28 Apr 2016 • on data

CUDA-based Approximate Nearest Neighbor Search with Locality Sensitive Hashing

Motivation

If we think about the first step in collaborative filtering algorithm, it calculates the pairwise user similarity. However, we only care about the most similar users in the second step, because the rest will have very small weights and contribute very little to the final result. Intuitively, it can be explained as: we only care about the top n most similar users, who cares what does the 1000th most similar user like?

Therefore, we want to cluster our users so that we can do nearest neighbor queries fast. Essentially, we want to build a data structure such that it supports the function find_most_similar_users(target_user, n).

Brute Force Solution Benchmark

The brute force solution will be calculating pairwise distances using our pearson_correlation, and sort by the distance from small to large. To serve a query for user target_user and n, we simply take the top n elements in the sorted list for target_user. This is essentially what we used to be doing in the first step. However, notice that this does not save any work. It can be a correctness benchmark for our approximation algorithms.

Locality Sensitive Hashing

However, let’s say we only want approximate nearest neighbors, then we can take advantage of the approximation algorithm Locality Sensitive Hashing. Here we attempt to implement locality sensitive hashing with CUDA, what’s more, the implementation is based on the compressed data format we developed previously.

Here is an illustration of the parallel locality sensitive hashing algorithm we are going to implement:

Parallel Min-hashing

This is the original min-hashing algorithm from the Standford Data Mining Textbook. We have developed our own parallel version of this algorithm using compressed data structure. The original min-hashing algorithm is item-major, we have modified it to user-major and fit it with our compressed data structure.

Step 1. Calculate the mean rating for each user and “binarize” each user’s rating using his mean using mean_kernel and binarize_kernel:

  mean_kernel<<<UPDIV(USER_SIZE, tpb), tpb>>>(compact_data_cuda, compact_index_cuda, mean_cuda);
  binarize<<<UPDIV(USER_SIZE, tpb), tpb>>>(compact_data_cuda, compact_index_cuda, mean_cuda);

Step 2. Calculate a hashed function matrix:

mean_kernel<<<UPDIV(USER_SIZE, tpb), tpb>>>(compact_data_cuda, compact_index_cuda, mean_cuda);
binarize<<<UPDIV(USER_SIZE, tpb), tpb>>>(compact_data_cuda, compact_index_cuda, mean_cuda);

Step 3. We run lsh_kernel for each user

for (int i = u_start; i < u_end; i+=2) {                                                                              int item = compact_data[i];                                                                                         int rating = compact_data[i+1];                                                                                     if (rating == 0)                                                                                                      continue;                                                                                                         for (int j = 0; j < 100; j++) {                                                                                       // for all possible hash functions                                                                                  int hashed_item = hash[item * 100 + j];                                                                             sigs[tid * 100 + j] = min(sigs[tid * 100 + j], hashed_item);                                                      }                                                                                                                 }

Results

For the union find implementation which follows the lsh_kernel implementation, we implemented using thrust vector and related functions such as sequence, sort, etc. However, union find is inherently sequential.

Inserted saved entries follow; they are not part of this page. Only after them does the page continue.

N 10.892 6.282 -0.574
N 14.053 6.313 -0.558
N 6.213 8.957 -0.584
N 9.308 8.987 -0.58
Al 3.13 1.833 0.031
Al 4.673 4.49 0.005
Al 7.772 4.48 -0.012
Al 10.873 4.489 0.008
Al 6.215 7.161 0.003
Al 9.323 7.18 -0.001
Al 7.745 9.825 0.031
N 7.765 4.485 1.879
N 10.862 4.483 1.918
Al 6.229 3.596 2.447
Al 9.303 3.598 2.446
Al 7.768 6.261 2.444

A periodic cell (Al31CoN32, charge +2, atomic moments summing to 1.8 μB), relaxed in r2SCAN:
64
Lattice="7.7677 2.6908 -4.9791 -1.5535 8.0724 -4.9791 7.7677 2.6908 4.9791" pbc="T T T"
N 4.658 9.858 -8.057
N 7.767 9.859 -8.055
Al 3.101 8.96 -7.459
Al 6.214 8.964 -7.458
N 4.65 6.287 -5.565
N 3.116 8.97 -5.56
N 6.219 8.96 -5.56
N 9.304 8.956 -5.562
N 10.874 11.679 -5.56
N 7.717 6.225 -5.549
Co 7.789 4.46 -5.014
Al 3.099 7.183 -4.963
Al 9.352 7.176 -4.951
Al 4.668 9.869 -4.979
Al 7.761 9.866 -4.972
Al 10.869 9.868 -4.965
Al 12.443 12.525 -4.956
Al 4.605 4.53 -4.937
Al 6.157 7.193 -4.941
N 7.77 4.481 -3.166
N 1.546 4.477 -3.069
N 4.653 4.494 -3.057
N 10.879 4.49 -3.068
N 3.099 7.179 -3.063
N 6.202 7.178 -3.062
N 9.326 7.181 -3.074
N 12.437 7.172 -3.059
N 4.663 9.877 -3.067
N 7.766 9.874 -3.062
N 10.873 9.867 -3.073
N 13.987 9.86 -3.066
Al 3.1 3.584 -2.477
Al 6.168 3.556 -2.493
Al 9.363 3.56 -2.494
Al 1.555 6.27 -2.484
Al 4.647 6.288 -2.463
Al 7.769 6.332 -2.498
Al 10.877 6.282 -2.474
Al 3.114 8.971 -2.482
Al 6.214 8.976 -2.48
Al 9.326 8.979 -2.48
Al 12.421 8.974 -2.486
N 3.11 3.593 -0.58
N 6.221 3.594 -0.605
N 9.315 3.59 -0.605
N 4.652 6.282 -0.57
N 7.764 6.267 -0.608
N 10.878 6.279 -0.576
N 13.983 6.35 -0.556
N 6.212 8.964 -0.583
N 9.325 8.968 -0.581
N 1.571 0.899 -0.525
Al 3.165 1.825 0.029
Al 4.665 4.495 0.008
Al 7.768 4.484 -0.006
Al 10.869 4.489 0.01
Al 6.207 7.167 0.002
Al 9.316 7.171 -0.002
Al 7.767 9.807 0.022
N 7.775 4.478 1.894
N 10.864 4.481 1.921
Al 6.227 3.595 2.446
Al 7.765 6.263 2.44
Al 9.318 3.586 2.469

A periodic cell (Al31CoN32, charge +2, atomic moments summing to 3.6 μB), relaxed in r2SCAN:
64
Lattice="7.7677 2.6908 -4.9791 -1.5535 8.0724 -4.9791 7.7677 2.6908 4.9791" pbc="T T T"
N 4.658 9.857 -8.05
N 7.765 9.859 -8.052
Al 6.214 8.964 -7.456
N 4.655 6.281 -5.567
N 3.104 8.971 -5.56
N 6.215 8.968 -5.556
N 9.315 8.97 -5.563
N 10.87 11.665 -5.562
N 7.769 6.272 -5.531
Al 4.625 4.513 -4.962
Co 7.768 4.483 -4.965
Al 3.099 7.179 -4.97
Al 6.171 7.191 -4.961
Al 9.361 7.197 -4.958
Al 4.66 9.865 -4.978
Al 7.766 9.865 -4.976
Al 10.871 9.868 -4.971
Al 12.429 12.51 -4.958
N 1.543 4.479 -3.065
N 4.653 4.489 -3.076
N 7.769 4.483 -3.117
N 10.879 4.49 -3.073
N 3.106 7.176 -3.072
N 6.206 7.18 -3.075
N 9.327 7.181 -3.071
N 12.435 7.173 -3.066
N 4.66 9.877 -3.065
N 7.765 9.875 -3.062
N 10.875 9.866 -3.075
N 13.987 9.862 -3.065
Al 3.1 3.587 -2.485
Al 6.156 3.555 -2.488
Al 9.378 3.554 -2.485
Al 1.56 6.276 -2.483
Al 4.652 6.282 -2.476
Al 7.766 6.344 -2.489
Al 10.879 6.28 -2.477
Al 3.111 8.964 -2.482
Al 6.211 8.975 -2.485
Al 9.329 8.981 -2.481
Al 12.423 8.972 -2.487
Al 10.867 11.647 -2.481
N 3.112 3.591 -0.586
N 6.222 3.592 -0.599
N 9.313 3.591 -0.597
N 4.657 6.28 -0.578
N 7.768 6.269 -0.599
N 10.875 6.277 -0.577
N 13.988 6.28 -0.551
N 6.213 8.962 -0.585
N 9.317 8.969 -0.582
N 1.544 0.901 -0.549
Al 3.143 1.821 0.021
Al 4.663 4.494 0.001
Al 7.768 4.484 0.002
Al 10.874 4.486 0.004
Al 6.207 7.167 0.001
Al 9.322 7.175 0.001
Al 7.761 9.82 0.021
N 7.765 4.485 1.904
N 10.866 4.482 1.917
Al 6.217 3.593 2.459
Al 9.314 3.591 2.455
Al 7.765 6.272 2.46

A periodic cell (Al31CoN32, charge -2, atomic moments summing to 1.9 μB), relaxed in r2SCAN:
64
Lattice="7.7677 2.6908 -4.9791 -1.5535 8.0724 -4.9791 7.7677 2.6908 4.9791" pbc="T T T"
N 4.654 9.865 -8.05
N 7.774 9.857 -8.046
Al 3.104 8.976 -7.455
Al 6.211 8.975 -7.457
N 4.647 6.285 -5.564
N 7.755 6.45 -5.631
N 3.127 8.973 -5.559
N 6.199 8.99 -5.564
N 9.341 8.977 -5.561
N 10.876 11.637 -5.562
Al 4.676 4.481 -4.976
Al 0.006 7.181 -4.975
Al 3.1 7.18 -4.978
Al 6.224 7.163 -4.977
Al 9.295 7.153 -4.976
Al 4.659 9.874 -4.968
Al 7.771 9.852 -4.979
Al 10.874 9.864 -4.968
Al 12.424 12.581 -4.977
Co 7.825 4.457 -4.945
N 1.56 4.487 -3.084
N 4.649 4.487 -3.068
N 10.884 4.483 -3.064
N 3.106 7.176 -3.075
N 6.206 7.184 -3.068
N 9.319 7.18 -3.07
N 12.41 7.189 -3.086
N 4.661 9.86 -3.079
N 7.766 9.851 -3.087
N 10.869 9.87 -3.067
N 13.959 9.876 -3.089
N 7.765 4.482 -2.829
Al -0.008 3.591 -2.474
Al 3.103 3.588 -2.485
Al 6.222 3.597 -2.484
Al 9.31 3.593 -2.48
Al 1.555 6.269 -2.475
Al 4.665 6.275 -2.488
Al 7.763 6.262 -2.49
Al 10.869 6.278 -2.478
Al 3.112 8.972 -2.478
Al 6.213 8.973 -2.485
Al 9.316 8.966 -2.479
Al 12.426 8.971 -2.478
N 1.705 0.805 -0.649
N 3.105 3.588 -0.588
N 6.182 3.582 -0.562
N 9.346 3.571 -0.56
N 13.839 6.208 -0.641
N 4.657 6.28 -0.589
N 7.757 6.308 -0.564
N 10.851 6.278 -0.585
N 9.331 8.949 -0.583
N 6.211 8.972 -0.587
Al 3.093 1.787 0.006
Al 4.647 4.485 0.005
Al 7.764 4.486 -0.045
Al 10.885 4.485 0.001
Al 6.207 7.186 0.003
Al 9.315 7.171 0.007
N 7.765 4.487 1.878
N 10.886 4.495 1.892
Al 6.209 3.595 2.508
Al 9.324 3.586 2.493

A periodic cell (Al31CoN32, charge -4), relaxed in r2SCAN:
64
Lattice="7.7677 2.6908 -4.9791 -1.5535 8.0724 -4.9791 7.7677 2.6908 4.9791" pbc="T T T"
N 4.629 9.84 -8.02
N 7.793 9.758 -7.955
Al 3.055 8.979 -7.43
Al 6.199 8.952 -7.446
N 4.612 6.295 -5.554
N 7.723 6.4 -5.633
N 6.157 8.972 -5.565
N 9.363 8.921 -5.541
N 3.051 8.987 -5.53
N 10.927 11.63 -5.541
Al 7.772 9.829 -5.065
Al 3.045 7.2 -4.964
Al 6.212 7.153 -4.988
Al 4.608 9.858 -4.965
Al 10.872 9.856 -4.955
Al 12.494 12.64 -4.951
Al 9.273 7.055 -4.949
Al -0.142 7.37 -4.905
Co 8.198 4.234 -4.625
N 7.756 9.817 -3.184
N 1.559 4.452 -3.082
N 4.63 4.482 -3.082
N 3.11 7.163 -3.056
N 6.192 7.187 -3.082
N 12.406 7.2 -3.083
N 4.682 9.862 -3.082
N 13.94 9.857 -3.084
N 10.972 4.499 -2.976
N 9.32 7.201 -3.04
N 10.848 9.87 -3.05
Al 9.28 3.6 -2.657
N 7.673 4.529 -2.682
Al 3.094 3.554 -2.496
Al 6.181 3.572 -2.484
Al 4.668 6.263 -2.485
Al 7.756 6.299 -2.484
Al 10.873 6.283 -2.467
Al 6.226 8.981 -2.495
Al 12.403 8.972 -2.469
Al 1.57 6.222 -2.447
Al 3.155 8.967 -2.447
Al 9.277 8.994 -2.449
N 1.716 0.793 -0.94
N 13.841 6.238 -0.653
N 3.11 3.59 -0.607
N 6.14 3.554 -0.564
N 9.356 3.556 -0.621
N 4.66 6.268 -0.584
N 7.75 6.343 -0.564
N 10.834 6.309 -0.586
N 6.203 8.95 -0.606
N 9.269 8.993 -0.551
Al 7.752 4.482 -0.184
Al 10.899 4.482 -0.086
Al 4.63 4.469 0.01
Al 6.203 7.193 0.01
Al 9.293 7.209 0.014
Al 12.436 7.172 -0.009
Al 2.861 1.803 0.073
N 7.733 4.494 1.766
N 10.902 4.501 1.795
Al 9.305 3.585 2.288
Al 6.229 3.604 2.507
Al 7.751 6.242 2.506

A periodic cell (Al31CoN32, charge -3, atomic moments summing to 1.3 μB), relaxed in r2SCAN:
64
Lattice="7.7677 2.6908 -4.9791 -1.5535 8.0724 -4.9791 7.7677 2.6908 4.9791" pbc="T T T"
N 7.787 9.821 -8.008
N 4.643 9.859 -8.031
Al 6.207 8.972 -7.453
Al 3.081 8.984 -7.439
N 4.623 6.299 -5.557
N 7.72 6.395 -5.62
N 6.18 8.986 -5.567
N 9.349 8.932 -5.548
N 3.085 8.994 -5.539
N 10.91 11.638 -5.547
Al 9.281 7.063 -4.953
Al 3.066 7.201 -4.968
Al 6.212 7.169 -4.988
Al 7.777 9.841 -5.026
Al 4.633 9.872 -4.964
Al 10.87 9.858 -4.963
Al 12.476 12.63 -4.962
Al -0.071 7.253 -4.948
Co 8.167 4.317 -4.72
N 1.553 4.471 -3.079
N 4.642 4.491 -3.083
N 3.108 7.171 -3.063
N 6.2 7.189 -3.079
N 12.412 7.199 -3.081
N 7.762 9.836 -3.142
N 4.675 9.869 -3.077
N 10.858 9.877 -3.057
N 13.951 9.873 -3.083
N 10.938 4.49 -3.015
N 9.321 7.199 -3.044
N 7.701 4.52 -2.766
Al 9.289 3.616 -2.582
Al -0.016 3.571 -2.465
Al 3.102 3.579 -2.498
Al 6.192 3.585 -2.477
Al 1.562 6.249 -2.458
Al 4.666 6.274 -2.488
Al 7.763 6.297 -2.477
Al 10.871 6.283 -2.474
Al 3.141 8.969 -2.457
Al 6.22 8.979 -2.494
Al 9.298 8.986 -2.462
Al 12.413 8.978 -2.472
N 1.763 0.762 -0.811
N 3.129 3.609 -0.613
N 6.171 3.576 -0.56
N 9.352 3.566 -0.601
N 13.859 6.245 -0.638
N 4.662 6.279 -0.586
N 7.754 6.321 -0.56
N 10.845 6.294 -0.586
N 6.204 8.952 -0.603
N 9.298 8.968 -0.563
Al 7.766 4.484 -0.097
Al 2.973 1.829 0.044
Al 4.648 4.487 0.009
Al 10.897 4.483 -0.046
Al 6.205 7.188 0.009
Al 9.305 7.189 0.013
Al 12.438 7.176 -0.01
N 7.759 4.489 1.833
N 10.894 4.502 1.839
Al 9.324 3.581 2.389
Al 6.224 3.606 2.519

A periodic cell (Al31CoN32, charge -1, atomic moments summing to 2.7 μB), relaxed in r2SCAN:
64
Lattice="7.7677 2.6908 -4.9791 -1.5535 8.0724 -4.9791 7.7677 2.6908 4.9791" pbc="T T T"
N 4.658 9.866 -8.053
N 7.77 9.864 -8.051
Al 3.108 8.971 -7.462
Al 6.213 8.974 -7.462
N 4.658 6.279 -5.561
N 7.763 6.389 -5.598
N 3.124 8.967 -5.565
N 6.207 8.987 -5.566
N 9.331 8.981 -5.566
N 10.869 11.645 -5.565
Al 0.007 7.177 -4.978
Al 3.105 7.176 -4.977
Al 6.217 7.184 -4.977
Al 9.312 7.179 -4.978
Al 4.659 9.872 -4.97
Al 7.769 9.864 -4.975
Al 10.875 9.866 -4.971
Al 12.42 12.561 -4.978
Co 7.766 4.485 -4.95
N 1.558 4.487 -3.078
N 4.656 4.485 -3.071
N 10.878 4.483 -3.072
N 3.107 7.175 -3.076
N 6.211 7.178 -3.071
N 9.319 7.177 -3.074
N 12.417 7.182 -3.079
N 4.661 9.86 -3.078
N 7.767 9.856 -3.081
N 10.873 9.867 -3.07
N 13.97 9.873 -3.079
N 7.767 4.484 -2.929
Al -0.003 3.591 -2.477
Al 3.106 3.587 -2.484
Al 6.217 3.59 -2.476
Al 9.318 3.589 -2.476
Al 1.554 6.276 -2.484
Al 4.663 6.277 -2.487
Al 7.766 6.274 -2.477
Al 10.87 6.276 -2.483
Al 3.109 8.969 -2.484
Al 6.214 8.97 -2.484
Al 9.319 8.966 -2.483
Al 12.429 8.968 -2.48
N 1.65 0.841 -0.62
N 3.105 3.588 -0.584
N 6.197 3.586 -0.568
N 9.331 3.581 -0.569
N 13.883 6.225 -0.619
N 4.659 6.279 -0.586
N 7.76 6.293 -0.568
N 10.855 6.275 -0.587
N 6.213 8.97 -0.584
N 9.331 8.955 -0.586
Al 3.109 1.786 0.001
Al 4.652 4.486 0.007
Al 7.764 4.486 -0.009
Al 10.877 4.483 0.004
Al 6.209 7.181 0.007
Al 9.315 7.173 0.008
Al 12.422 7.167 0.002
N 7.766 4.485 1.899
N 10.882 4.49 1.898
Al 6.21 3.587 2.502
Al 9.324 3.585 2.5

A periodic cell (Al31CoN32, charge +1, atomic moments summing to 0.9 μB), relaxed in r2SCAN:
64
Lattice="7.7677 2.6908 -4.9791 -1.5535 8.0724 -4.9791 7.7677 2.6908 4.9791" pbc="T T T"
N 4.661 9.863 -8.048
N 7.766 9.856 -8.049
Al 3.104 8.964 -7.461
Al 6.215 8.963 -7.456
N 4.645 6.287 -5.564
N 3.112 8.972 -5.56
N 6.215 8.964 -5.558
N 9.312 8.959 -5.56
N 10.877 11.671 -5.56
N 7.735 6.258 -5.54
Al 4.628 4.518 -4.955
Co 7.786 4.47 -5.007
Al 0.003 7.143 -4.956
Al 3.097 7.181 -4.969
Al 6.17 7.183 -4.955
Al 9.345 7.174 -4.952
Al 4.663 9.87 -4.975
Al 7.764 9.867 -4.976
Al 10.873 9.866 -4.968
Al 12.439 12.536 -4.953
N 1.542 4.477 -3.064
N 4.649 4.492 -3.068
N 7.77 4.483 -3.134
N 10.883 4.49 -3.069
N 3.1 7.179 -3.068
N 6.202 7.181 -3.068
N 9.323 7.175 -3.068
N 12.432 7.177 -3.072
N 4.661 9.88 -3.065
N 7.767 9.87 -3.07
N 10.871 9.868 -3.073
N 13.983 9.862 -3.071
Al 3.101 3.583 -2.481
Al 6.184 3.575 -2.498
Al 9.351 3.57 -2.504
Al 1.553 6.273 -2.48
Al 4.65 6.284 -2.473
Al 7.762 6.309 -2.497
Al 10.88 6.28 -2.477
Al 3.112 8.971 -2.481
Al 6.214 8.977 -2.481
Al 9.323 8.974 -2.482
Al 12.422 8.972 -2.485
N 1.579 0.884 -0.559
N 3.108 3.585 -0.582
N 6.222 3.593 -0.6
N 9.315 3.59 -0.605
N 4.656 6.281 -0.579
N 7.766 6.268 -0.599
N 10.877 6.28 -0.579
N 13.977 6.316 -0.561
N 6.216 8.97 -0.582
N 9.32 8.964 -0.581
Al 3.137 1.807 0.023
Al 4.662 4.491 0.001
Al 7.77 4.483 0.004
Al 10.871 4.487 0.003
Al 6.209 7.171 0.002
Al 9.318 7.171 0.004
N 7.772 4.481 1.908
N 10.871 4.483 1.908
Al 6.217 3.6 2.475
Al 9.325 3.585 2.481
Al 7.758 6.269 2.475

A periodic cell (Al31CoN32, charge +1, atomic moments summing to 2.7 μB), relaxed in r2SCAN:
64
Lattice="7.7677 2.6908 -4.9791 -1.5535 8.0724 -4.9791 7.7677 2.6908 4.9791" pbc="T T T"
N 4.661 9.858 -8.058
N 7.765 9.863 -8.053
Al 3.103 8.963 -7.462
Al 6.215 8.963 -7.459
N 4.657 6.281 -5.561
N 3.117 8.97 -5.564
N 6.215 8.968 -5.561
N 9.313 8.969 -5.563
N 10.867 11.661 -5.564
N 7.753 6.286 -5.535
Al 4.624 4.503 -4.958
Co 7.778 4.461 -4.998
Al 3.101 7.179 -4.971
Al 6.182 7.189 -4.952
Al 9.341 7.187 -4.958
Al 4.665 9.87 -4.979
Al 7.764 9.868 -4.974
Al 10.869 9.867 -4.97
Al 12.424 12.535 -4.971
N 1.544 4.48 -3.068
N 4.651 4.491 -3.067
N 7.776 4.504 -3.108
N 10.883 4.492 -3.072
N 3.102 7.175 -3.072
N 6.204 7.18 -3.064
N 9.33 7.189 -3.072
N 12.436 7.172 -3.067
N 4.66 9.871 -3.075
N 7.765 9.871 -3.067
N 10.878 9.867 -3.073
N 13.988 9.859 -3.065
Al 3.099 3.584 -2.481
Al 6.178 3.565 -2.502
Al 9.358 3.572 -2.496
Al 1.554 6.275 -2.482
Al 4.652 6.283 -2.472
Al 7.774 6.327 -2.495
Al 10.877 6.283 -2.477
Al 3.111 8.967 -2.484
Al 6.211 8.974 -2.481
Al 9.328 8.98 -2.48
Al 12.426 8.97 -2.482
N 3.11 3.595 -0.582
N 6.224 3.594 -0.605
N 9.31 3.592 -0.601
N 4.656 6.28 -0.575
N 7.763 6.271 -0.598
N 10.864 6.278 -0.58
N 13.943 6.28 -0.572
N 6.208 8.962 -0.582
N 9.32 8.967 -0.582
N 1.593 0.882 -0.549
Al 3.145 1.816 0.019
Al 4.665 4.491 0.004
Al 7.767 4.487 0.008
Al 10.87 4.487 0.003
Al 6.208 7.169 0.005
Al 9.314 7.174 0.002
Al 7.762 9.829 0.015
N 7.768 4.478 1.911
N 10.866 4.48 1.913
Al 6.215 3.583 2.482
Al 9.319 3.584 2.486
Al 7.768 6.267 2.479

A periodic cell (Al31CoN32, charge +1, atomic moments summing to 4.4 μB), relaxed in r2SCAN:
64
Lattice="7.7677 2.6908 -4.9791 -1.5535 8.0724 -4.9791 7.7677 2.6908 4.9791" pbc="T T T"
N 7.764 9.866 -8.052
N 4.66 9.865 -8.05
Al 3.102 8.965 -7.462
Al 6.214 8.967 -7.457
N 4.657 6.279 -5.565
N 7.768 6.281 -5.559
N 3.105 8.969 -5.561
N 6.214 8.968 -5.558
N 9.317 8.968 -5.561
N 10.874 11.663 -5.561
Al 4.642 4.502 -4.964
Co 7.767 4.485 -4.97
Al 3.102 7.178 -4.969
Al 6.189 7.182 -4.964
Al 9.344 7.184 -4.963
Al 4.659 9.865 -4.974
Al 7.766 9.864 -4.972
Al 10.873 9.867 -4.972
Al 12.432 12.532 -4.963
N 1.548 4.483 -3.07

Preprocessing takes 1.1x ~ 2.5x of the compressed data structure implementation on different datasets. After preprocessing, recommend() query takes almost no time.

Analysis: There are several bottlenecks. First of all, we have to pack numbers in each band into a struct and put the struct in a thrust vector. Second of all, to avoid $O(n^2)$ pairwise band comparison, we decided to sort such that same bands are always adjacent to each other. This sorting step is very slow. However, we have not yet come up with a solution to solve iet.